Looking Glass Factory was founded in 2014, and since released two smaller holographic displays primarily geared toward developers, measuring 8.9 and 15.6 inches, respectively. “We’ve been chasing the dream of the holographic display since day one,” co-founder and CEO Shawn Frayne said during a recent interview with Variety.

With its new display, the company now aims to build upon the lessons learned from releasing those small-scale displays, and release them in a form-factor that makes sense for day-to-day use in enterprise environments. “We think it’s gonna be quite transformative,” Frayne said.

The new display has a 32-inch screen, roughly the size of a smaller HD TV. It is 4 inches deep, but capable of displaying holograms with a much larger perceived depth. It uses a 45 element horizontal parallax to create holograms, and is capable of displaying a total of 33M pixels — however, you won’t ever see all of those pixels at the same time.

Due to the technology used to create the holograms, you won’t be able to see them from every angle. Instead, the Looking Glass 8K Immersive Display is limited to a 50-degree viewing cone. However, Frayne argued that this is still enough for multiple co-workers to look at holograms at the same time.

For instance, Hollywood studios could use holographic displays to preview 3D content without the need to put everyone into a VR headset. “We really think of this as the third pillar” for AR / VR content, said Frayne.

The Looking Glass 8K Immersive Display will ship complete with a computer capable of rendering holographic content, and a Leap Motion sensor to respond to the viewer. The startup has yet to release pricing for the product, with Frayne only suggesting that it will cost more than the company’s current 15.6-inch display that retails for $6000. “It’s an enterprise level product,” he said.
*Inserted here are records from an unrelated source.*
DFT results

According to r2SCAN, GdScO$_2$ (R-3m) (at 12 GPa) (remark: without LO-TO splitting) has a top optical phonon of 692 cm-1.

According to PBEsol, Sc$_6$InGa$_2$S$_3$ (C2/m) has a density of states within about 0.4 eV of the Fermi level of 0.467 states/eV per atom.

At the PBEsol level, Ru$_2$CuNi (P4mm) shows a resistivity times mean free path, ρλ (mean over directions) of 5.763 10⁻¹⁶ Ω m², a resistivity times mean free path, ρλ (in the basal plane) of 4.916 10⁻¹⁶ Ω m², a resistivity times mean free path, ρλ (along c) of 8.794 10⁻¹⁶ Ω m², a Poisson's ratio (Hill average) of 0.280, a longitudinal speed of sound in a polycrystal of 6.181 km/s and a transverse speed of sound in a polycrystal of 3.418 km/s.

According to MACE-MPA-0 (machine-learned potential), NaYRuH$_6$ (F-43m) has a volume of 10 Å³/atom.

According to r2SCAN+rVV10, Hf3VN4 (Pmmm) has a volume of 11 Å³/atom.

According to r2SCAN-L, MoNi2 (Fd-3m) has a density of states within about 0.2 eV of the Fermi level of 1.321 states/eV per atom.

According to PBEsol, ScNiCuZn (F-43m) has a density of states within about 0.2 eV of the Fermi level of 0.577 states/eV per atom, a mean Fermi velocity of 5.287 10⁵ m/s, a shear modulus (Hill average) of 40.23 GPa, a Young's modulus (Hill average) of 109.1 GPa, an elastic constant C11 of 155.2 GPa and an elastic constant C12 of 112.3 GPa.

At the OFR2 level, Ca$_3$NP (P6$_3$/mmc) shows a volume of 21 Å³/atom. Experiment gives Ca3NP (Pm-3m) a volume of 21.16 Å³/atom (diffraction).

At the LDA level, CsScTe$_2$ (Ama2) shows a hole mass (harmonic mean over directions) of 1.525 m_e.

At the MACE-MPA-0 (machine-learned potential) level, BaZn2O3 (Immm) shows a shear modulus (Hill average) of 48.90 GPa, a Young's modulus (Hill average) of 127.0 GPa, a Poisson's ratio (Hill average) of 0.299, a longitudinal speed of sound in a polycrystal of 5.213 km/s, a transverse speed of sound in a polycrystal of 2.791 km/s and an elastic Debye temperature of 385.7 K.

According to WC, LaAu$_2$Sn$_2$ (I4/mmm) has a volume of 24 Å³/atom.

According to LDA, Li$_2$CdZnSb$_2$ (R3m) has an energy of formation of -0.3 eV/atom.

Computed values

DFT (r2SCAN) predicts that phi-AgIn2 (I4/mcm) (at 1 GPa) has a near-Fermi-level density of states (DOS, window half-width ≈ 0.2 eV) of 0.375 states/eV per atom.
DFT (r2SCAN) gives CuAgGa2Br8 (C2) a smallest first-neighbour distance of silver of 2.689 Å and a longest Ag bond length in the first coordination shell of 2.704 Å.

First-principles data

Q: What does r2SCAN give for Ba3SrNb2O9 [P6_3/mmc, No. 194] (-0.75% biaxial strain in the (0001) plane)?
A: The volume is 16.5 Å3/atom.
As measured, unstrained Ba3SrNb2O9 (P63/mmc) has a volume of 16.33 Å³/atom (diffraction).

Q: What does r2SCAN+rVV10 give for CdZnSnO4 [Pmc2_1, No. 26]?
A: The calculated electronic band gap is 1.34 eV.

Q: What does SevenNet-l3i5 (machine-learned potential) give for Cd3ZnF8 [Cmmm]?
A: The E_f is -2.25 eV atom⁻¹.

Q: What does MACE-MPA-0 (machine-learned potential) give for TiBi2AlO6 [R3, No. 146]?
A: The softest optical mode frequency at q = 0 (negative if unstable) is 72.34 1/cm.

Q: What does HSE06@PBE give for rutile GeO2 [P42/mnm] (+2.25% biaxial strain in the (110) plane, other dimensions held)?
A: The calculated electronic band gap is 2.30 eV.
When unstrained GeO2 (rutile, P42/mnm) is measured, the band gap is 4.68 eV (10 K, optical absorption).

Task: estimate the PBEsol result for PdPt3Se3Te [Pm] (on the lattice of PdPt3S3Te) (remark: without LO-TO splitting).
Answer: highest phonon wavenumber at q = 0 (without LO–TO splitting) 335 1/cm

Task: estimate the r2SCAN+rVV10 result for GaB5N5As [P3m1].
Answer: volume 9.5 Å3/atom

Q: What does r2SCAN give for PbZrO3 [P4mm, No. 99] (+3.6% biaxial strain in the (100) plane)?
A: The strain energy Es is 23.55 meV atom⁻¹ and the average of the two in-plane principal stresses (tension taken as positive) is 6.360 GPa.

First-principles data

Calculations on Ac4TiO4Se4 [C2/m] with r2SCAN meta-GGA yield an E$_{hull}$ of 41 meV atom⁻¹, a cohesion energy of 6.06 eV per atom, a mass per unit volume of 7.06 g/cm^3 and a heat of formation with spin-orbit effects included of -2.964 eV per atom.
{"compound": "KAuSe2", "space_group": "P4/mbm", "system": "-2% biaxial strain in the (100) plane", "experiment": "unstrained KAuSe2 (P4/mbm): highest zone-centre phonon 231 cm⁻¹ (far-infrared absorption)", "method": "BEEF-vdW", "remark": "without LO-TO splitting", "ω_max(Γ) [cm-1]": 212}
{"compound": "intermetallic SrLiBi", "space_group": "P-6m2", "method": "hybrid DFT (HSE06)", "remark": "without LO-TO splitting", "ω_max(Γ) [cm-1]": 364}
{"compound": "intermetallic AgTaWMo", "space_group": "Pm", "method": "PET-OMat-S (machine-learned potential)", "remark": "without LO-TO splitting", "ω_max(Γ) [cm-1]": 197}
{"compound": "indium gallium nitride In5GaN6", "space_group": "P3m1", "method": "DFT (r2SCAN)", "remark": "without LO-TO splitting", "ω_max(Γ) [cm-1]": 668}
Q: What does DFT (PBE) give for HfIrSi (P2_13, No. 198)?
A: The energy of formation is -0.69 eV per atom.

Q: What does r²SCAN+rVV10 give for Cs2BeMn2S4 (P4_2/nnm, No. 134)?
A: The energy of formation is -1.31 eV per atom.

Q: What does r²SCAN+rVV10 give for Hg2O (P6_122, No. 178)?
A: The energy of formation is -0.28 eV per atom.

Q: What does r²SCAN+rVV10 give for K2CrBr4 (Cmce, No. 64)?
A: The energy of formation is -1.55 eV per atom.

Q: What does r²SCAN+U give for CoPt2O6 (P4_2/mnm, No. 136)?
A: The energy of formation is -0.82 eV per atom.

Task: estimate the r²SCAN+rVV10 result for RbSnICl2 (Pnma, No. 62).
Answer: energy of formation -1.45 eV per atom

Task: estimate the DFT (r2SCAN) result for CoAlO3 (R3c, No. 161).
Answer: energy of formation -2.31 eV per atom

Q: What does r²SCAN+rVV10 give for cotunnite (PbCl2)?
A: The energy of formation is -1.46 eV per atom.
When it is measured, the formation enthalpy is -359.5 kJ/mol, or -1.242 eV per atom (at 298 K).

Task: estimate the DFT (r2SCAN) result for LaCrC2 (Amm2, No. 38).
Answer: energy of formation -0.17 eV per atom

Task: estimate the DFT (r2SCAN) result for Sc2Ta6Be2C9 (R-3m, No. 166).
Answer: energy of formation -0.69 eV per atom

Task: estimate the r²SCAN+rVV10 result for RbAuCl3 (P2_1/c, No. 14).
Answer: energy of formation -1.26 eV per atom

Task: estimate the DFT (r2SCAN) result for Li2CoGe (F-43m, No. 216).
Answer: energy of formation -0.17 eV per atom

Task: estimate the DFT (r2SCAN) result for La2Ce3P4Te (R-3m, No. 166).
Answer: energy of formation -1.82 eV per atom

Task: estimate the r²SCAN+rVV10 result for Cr2O3Cl3 (Cc, No. 9).
Answer: energy of formation -1.65 eV per atom

Task: estimate the DFT (r2SCAN) result for NaBiMgIrO6 (R3, No. 146).
Answer: energy of formation -1.49 eV per atom

Q: What does r²SCAN+rVV10 give for Rb2In3Sb3Te (Cm, No. 8)?
A: The energy of formation is -0.48 eV per atom.

Task: estimate the DFT (r2SCAN) result for Pd6HgAl (P4/mmm, No. 123).
Answer: energy of formation -0.36 eV per atom

Task: estimate the r²SCAN+U result for RbAgMnO3 (P21/m).
Answer: energy of formation -1.44 eV per atom

Q: What does DFT (r2SCAN) give for Cs2Rh3Tl2Pb5 (P-62m, No. 189)?
A: The energy of formation is -0.18 eV per atom.

Task: estimate the hybrid DFT (HSE06) result for Al(CO3)(OH)·H2O (Pc, No. 7).
Answer: energy of formation -1.66 eV per atom

Task: estimate the DFT (r2SCAN) result for MnB2 (P6/mmm, No. 191) (non-spin-polarized).
Answer: energy of formation 0.02 eV per atom
As measured, MnB2 (hexagonal, P6/mmm) has a formation enthalpy of -94.1 kJ/mol (298.15 K).

Task: estimate the DFT (r2SCAN) result for Na3La2(BO3)3 (Amm2, No. 38).
Answer: energy of formation -2.87 eV per atom

Task: estimate the r²SCAN+rVV10 result for Rb5Sc3Mo2S10 (C2/m, No. 12).
Answer: energy of formation -1.60 eV per atom

Q: What does DFT (r2SCAN) give for Sc2Ni3BeSi4 (Ibam) (no spin)?
A: The energy of formation is -0.67 eV per atom.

crystal; symmetry; case; theory; remark; result
m-HfO2; -; Cr interstitial, with the pure elements as reservoirs; r²SCAN with HSE06 band edges; "a lower state may be missing; not checked against measurements"; "defect formation energy with EF halfway between the VBM and CBM 1.52 eV; ground-state defect charge for EF − EV = Eg/2 2 e"
a-InGaZnO4 (low density, 5.24 g/cc); -; "O atom (neighbours Ga at 1.84 Å (which has 4 O), Zn at 1.94 Å (4 O), In at 2.08 Å (5 O); 3.29 Å from the defect) at an O vacancy (charge 0; the missing O was bonded to 1 In, 1 Ga and 1 Zn; nearest metals Zn at 1.6 Å, Ga at 1.8 Å, In at 2.5 Å, Zn at 2.6 Å and In at 3.1 Å)"; r²SCAN; "not checked against measurements; a learned potential made the glass; with the core hole its sign may differ"; "O 1s binding energy shift without final-state effects, relative to the O average in the defect-free film -0.19 eV; initial-state chemical shift of the O 1s XPS binding energy from the same atom's defect-free value -0.87 eV"
methylated amorphous SiO2 (a model of SiOCH), with 2.8 Si-CH3 and 1.4 OH per nm²; -; "bis(acetylacetonato)dicarbonylruthenium adsorbed on a full inhibitor layer of bis(dimethylamino)dimethylsilane (bound by SiMe2(NMe2)2 + H* → SiC4H12N* + C2H7N; 0.7 per nm²), 1.45 nm² cell"; transition-state theory on rev-vdW-DF2//r²SCAN+rVV10; "not checked against measurements; one patch of a glass that a learned potential made; the slab may have a lower form; with estimated vibrations"; "kB T² d ln k_des/dT for molecular desorption at 250 °C 0.61 eV; log10 of the molecular desorption rate constant in s⁻¹ at 150 °C 11.4; log10 of the molecular desorption rate constant in s⁻¹ at 250 °C 12.8"
diamond cubic Si; Fd-3m; B substitutional paired with a Se substitutional, charge +1, atom: Se with 1 B at 2.46 Å and 3 Si at 2.50 Å, part of the defect; r²SCAN ΔSCF; "such values missed their lab check, which had only other elements; one k-point can split like atoms by about 0.3 eV; less sure, as charge may have moved towards the hole"; "Se 3d binding energy minus that of selenium substituting for silicon in charge state 0 0.87 eV; final-state relaxation contribution to the Se 3d BE shift (reference: Se on the Si sublattice at charge 0) 0.09 eV"
Ti(CH2)Cl3* → TiCl3* + CH2* on TiSi2(021) (C49, Si-term., a < c < b); -; -; rev-vdW-DF2; this method missed its lab check; transition-state energy relative to the adsorbed reactant 0.46 eV
anatase TiO2; I41/amd; Cu substitutional on Ti, charge +2, spin 5/2, about Cs symmetry, nucleus: O with 2 Ti at 1.92 to 1.95 Å and 1 Cu at 1.98 Å, 1.98 Å from the atom with the most spin, mean of 2 alike; HSE06; a lower, rearranged state exists; l = 1 component of the spin population in the atom's PAW sphere 0.150 electrons
CH3CHC* dissociation to CH2CHC* + H* at the (321) surface of molybdenum; -; -; RPBE//rev-vdW-DF2; -; transition-state energy relative to the adsorbed reactant 0.19 eV
hydroxylated (-111) surface of monoclinic ZrO2, with 4.5 bridging OH groups per nm²; -; reaction O-H* + Ru(tmm)(CO)3 → O-Ru(CO)3(tmm·H)* (Ru(tmm)(CO)3 = tricarbonyl(trimethylenemethane)ruthenium), 1.33 nm² cell; r²SCAN+rVV10; -; "length of the H-C bond created by the reaction, measured in the product 1.08 Å; length of the Ru-O bond created by the reaction, measured in the product 2.05 Å"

Looking Glass Factory is not the only company developing holographic displays. Another such company is Light Field Lab, which has been showing off a prototype for its own holographic display to select industry insiders for about a year now. And just like Light Field Lab, Looking Glass eventually aims to produce such displays for consumers as well, and ultimately replace traditional TV sets with holographic screens. The emergence of consumer-ready displays is “a matter of years, not decades,” said Frayne.